After a dizzyingly busy first half-day in St. Petersburg, here are my first general impressions:
- Documents, documents, documents…the old stereotype of East European bureaucracy hasn’t changed much. It is (rightly) considered dangerous for a student to leave the dormitory without a “spravka,” a packet containing copies of various identification documents, like passport, visa, student identification card, etc., as a police officer can stop you at any time. Policemen are usually just looking for draft dodgers (or, if you’re Asian, potential illegal immigrants from Central Asia), so men are generally stopped more so than women. Anyone without proper documentation can still be arrested, fined, or deported. The embassy likes to tell a story about an American ran across the street from his hotel room without his ID, presumably getting a snack or drink, and ended up in a two-year prison fiasco.
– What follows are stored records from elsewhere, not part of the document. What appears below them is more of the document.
Simulation summary

Formula & Symmetry & System & Method & Remark & Result & experimental value \\
\hline
SnMgCSe & No. 25 & - & r²SCAN & - & calculated density 4.677 g/cc; mean nearest-neighbour distance 2.272 Å & - \\
CdGa2Te4 & P-42m & - & GGA-PBEsol & - & average volume per atom 32 A^3/atom & CdGa2Te4 (I-4): volume = 31.32 Å³/atom (diffraction) \\
C5H11NO2 & No. 14 & under 2 GPa & MACE-MPA-0+D3(BJ) (machine-learned potential) & - & lowest zone-center optical phonon frequency (negative if imaginary) 35.00 cm-1 & - \\
Sc2ZnSb4 & P-4m2 & - & MS0 & - & E_form -0.5 eV per atom & - \\
WMoSe4 & Pm & - & GFN1-xTB (tight binding) & doubtful: it relaxed to a cell whose proportions differ from the given one's by over 8% & total energy minus that of the P-6m2 configuration in which 0% of pairs are unlike 4.843 meV per atom & - \\
Li4OBr2 & No. 139 & (110) biaxial strain, ε∥ = +2%, ε⊥ = 0 & r2SCANh & - & calculated minimum vertical band gap 6.159 eV & - \\
Ni3W & No. 59 & - & r²SCAN & - & density of electronic states g(E) within roughly 0.4 eV on either side of the Fermi level 0.645 states/eV per atom; GH 106.0 GPa; Hill-averaged Young's modulus 281.5 GPa; ν (Hill average) 0.328; isotropic aggregate VP 5.661 km s⁻¹; transverse sound velocity vt of the polycrystalline aggregate 2.865 km s⁻¹ & - \\
AgCuAl2S4 & I-42m & +1% biaxial strain in the (001) plane & r²SCAN & - & directionally averaged hole effective mass (harmonic mean) 0.708 m_0; energy relative to the unstrained structure 1.079 meV per atom; mean biaxial stress (tension positive) 0.909 GPa & - \\
AlNi5Fe & No. 123 & - & GGA-PBEsol & not the ground state & isotropic aggregate VP 5.792 km s⁻¹; transverse sound velocity vt of the polycrystalline aggregate 2.908 km s⁻¹; θD from elastic constants 427.5 K & - \\
stannite SnHgCu2Te4 & - & +3% (100) biaxial strain & optPBE-vdW & - & energy relative to the unstrained structure 7.506 meV per atom; mean biaxial stress (tension positive) 1.243 GPa & - \\
WS2 & Pa-3 & - & revTPSS & - & calculated Eg 0.0 eV & WS2 (phase not stated): band gap = 1.35 eV (indirect, n-type) \\
Co3PdB2 & No. 42 & - & SOGGA & - & density of electronic states g(E) within roughly 0.2 eV on either side of the Fermi level 1.229 states/eV per atom; spin polarization near EF -60.30 %; largest atomic spin magnetic moment 1.076 μ_B & - \\
Ba2RuHgN & P4/mmm & - & r²SCAN & - & average volume per atom 26 A^3/atom & - \\
C6H4FNO & P21 & - & CAM-B3LYP & - & calculated minimum vertical band gap 5.584 eV & - \\
Ca4Zn2Al & R-3m & - & AM05 & doubtful: it includes the strain energy of another functional's geometry & E_form -0.1 eV per atom & - \\
Zr3TiSe8 & Imm2 & - & HSE & - & calculated Eg 0.5 eV & - \\
RuEuAs & No. 129 & - & HSE06+D3(BJ) & - & calculated Eg 0.0 eV & - \\
InGe2Te3 & Immm & -1.5% biaxial strain in the (001) plane & r²SCAN & - & longest Ge–X distance (X = first-shell neighbor) 3.066 Å; strain component in the direction normal to (001) 1.536 % & - \\
Ga5Fe2Ti & No. 139 & - & GGA-PBEsol & - & E_form -0.3 eV per atom & - \\
K2CdGeTe4 & I-42m & - & HSE & - & calculated minimum vertical band gap 1.499 eV; directionally averaged hole effective mass (harmonic mean) 0.647 m_0 & - \\
PdNiBa2O6 & No. 146 & - & PET-OMat-S (machine-learned potential) & - & average volume per atom 15 A^3/atom & - \\
Pt2GeSi2 & No. 194 & - & LDA & - & average volume per atom 16 A^3/atom & - \\
Zn3Pt2Y & No. 191 & - & PET-OMat-S (machine-learned potential) & - & bulk modulus 118 GPa & - \\
CBrN & Pmmn & at 1.5 GPa & PET-OMat-S+D3(BJ) (machine-learned potential) & - & lowest zone-center optical phonon frequency (negative if imaginary) 62.48 cm-1 & - \\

- There are constantly-spewing smokestacks everywhere—Russia definitely makes the environment its bitch, even more so than what I encountered in Ecuador. In comparison, Georgia might as well be one big nature preserve. You know it’s bad when a common study abroad student pastime is collecting photos of various “scenic pollutions” that systematically violate every US EPA regulation in existence.
- The 30:1 ruble-to-dollar exchange rate can be a bit overwhelming (this is probably the only time in my life I will ever walk around with five hundred of anything in my wallet). It does, however, mean that it’s basically always Dollar Beer Night in Russia. This being one of the more attractive features to study abroad students here (whereas our counterparts in Western Europe are dropping eight euro a glass), our program coordinators did feel the need to give us a talk about resorting to alcoholism should we find adjustment too difficult.
- There is also apparently so much of a problem with manhole covers that we were also strongly cautioned about the ones here in St. Petersburg, which have a habit of suddenly shifting or simply falling in. At least Georgia had the courtesy to just not include them at all, so you know right off the bat not to step near the hole.
- The international student dorms here are surprisingly far more spacious than any dorm room I had at my home university. There, my current double would probably be used as a quad. We are only provided with extreme basics in terms of furnishing, though—as in, the desk is three boards nailed together and the bed is in the typically East European “fainting couch” style (low to the ground, thin built-in mattress pad, no under-bed storage). Our room is the only one in the building blessed with free wifi; everyone else is stuck with one ethernet jack to share between roommates, so as a result our suite is an unofficial internet café.
- Mr. Clean is called Mr. Proper. I saw a commercial on Rutube. No. Just no.
- Given the poor track record in terms of environmentalism, Russia does encourage recycling in one way: you have to buy your shopping bags and reuse them. Naturally a few plastic bags are very cheap, but the check-out ladies are not very sympathetic when they have a big line and a bumbling international student shows up without bags at the ready. This is where it’s helpful to divide your clothes into old shopping bags when you pack.
- The water here is completely unsafe—not even the locals drink it. To be fair, there’s nothing wrong with the water itself. Russia has plenty of clean freshwater sources. Like at my house (where we have a well), the problem is more with the old pipes. By the time it gets to the tap, the water has a pretty strong mineral smell (almost like red clay, if you’ve ever done pottery), and for the first few seconds it may come out a gray or rusty color. Boiling takes care of it, but the students who can afford to usually buy bottled anyway.